I survived my third week of work at my new job. I have to admit I've got it very easy right now. I decided to re-enter the working world not with a canon ball jump but with one toe in to test the waters first. My schedule allows me to be home two weekdays and home late afternoon to I can prep dinner and prepare for everyone's home coming. The job doesn't pay well ($12/hr) but I'm not in retail, food service or a customer facing position. Not to say those types of jobs are undesirable. At the end of my day as sales support, I am done with work- no obligations, no lingering responsibilities, no emails to check, I'm the opposite of on-call. Alas, it's not a career move. I'm still looking for something that will make more money per paycheck and engage me a bit more.

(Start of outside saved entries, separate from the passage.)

Computed values

crystal; space group; method; ΔEf [eV/atom]; measured
K2PbO3; Cmc21; r²SCAN; -1.37; -
CuIn3P2Te2; P-4m2; r²SCAN+rVV10; -0.33; -
YSc2SbTe3; P21/m; r²SCAN+rVV10; -1.39; -
InSiS3; P-31m, no. 162; r²SCAN; -0.72; -
Cu3MgNi4V16O48; C2, no. 5; HSE06; -2.19; -
Na3AgSn2O6; C2/m, no. 12; HSE06; -1.49; -
YNi3Sn2; P6/mmm; r²SCAN; -0.32; -
LaSe2S; Cmcm, no. 63; r²SCAN+D4; -1.56; -
GdSb2O4I; P21/c, no. 14; r²SCAN; -2.06; -
ordered BeTe0.6Se0.4; C2, no. 5; r²SCAN+rVV10; -0.63; -
RbSc2Cl6; C2/m, no. 12; r²SCAN; -2.37; -
Zr3VFe8; P3m1, no. 156; r²SCAN; -0.13; -
ε-Ag2V4O11; C2/m; HSE06; -1.98; -
orthorhombic LaFeO3; Pnma; HSE06; -2.73; formation enthalpy = -1351 kJ/mol, or -2.801 eV/atom (compiled experimental thermochemistry)
Ag2GeSeS2; Cmc21, no. 36; r²SCANh; -0.31; -
Pt3S4; R-3m, no. 166; vdW-DF-cx; -0.35; -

But I know a career move means giving up some of the perks of a small job. What I'll miss the most are my days off with the kids, even at the expense of tantrums, sticky floors and snacks tucked into the couch cushions. The second thing I'll miss is being home in time to prep dinner well before everyone else comes home. It's more than being able to cook a (somewhat) healthy meal; it's about having that moment to get ahead of the crazy evening to come. And, admittedly, catch a segment of Ellen or Oprah. I'll also miss the flexibility that comes with a low-impact job. If I need to leave suddenly, I can just leave. There's no shift changing, no reports to finish, no deadlines.

Did I mention the low pay?

I have an interview next week with a reputable company for a marketing reporting analyst position. It isn't glamorous work but it would pay better and put me back on the career oriented path. It will probably mean the end of perks too. Although I'm a working mom like millions of other mothers, I feel like I haven't walked their shoes yet. If I get this next job I certainly will.

I just hope the shoe fits and that I don't trip too often.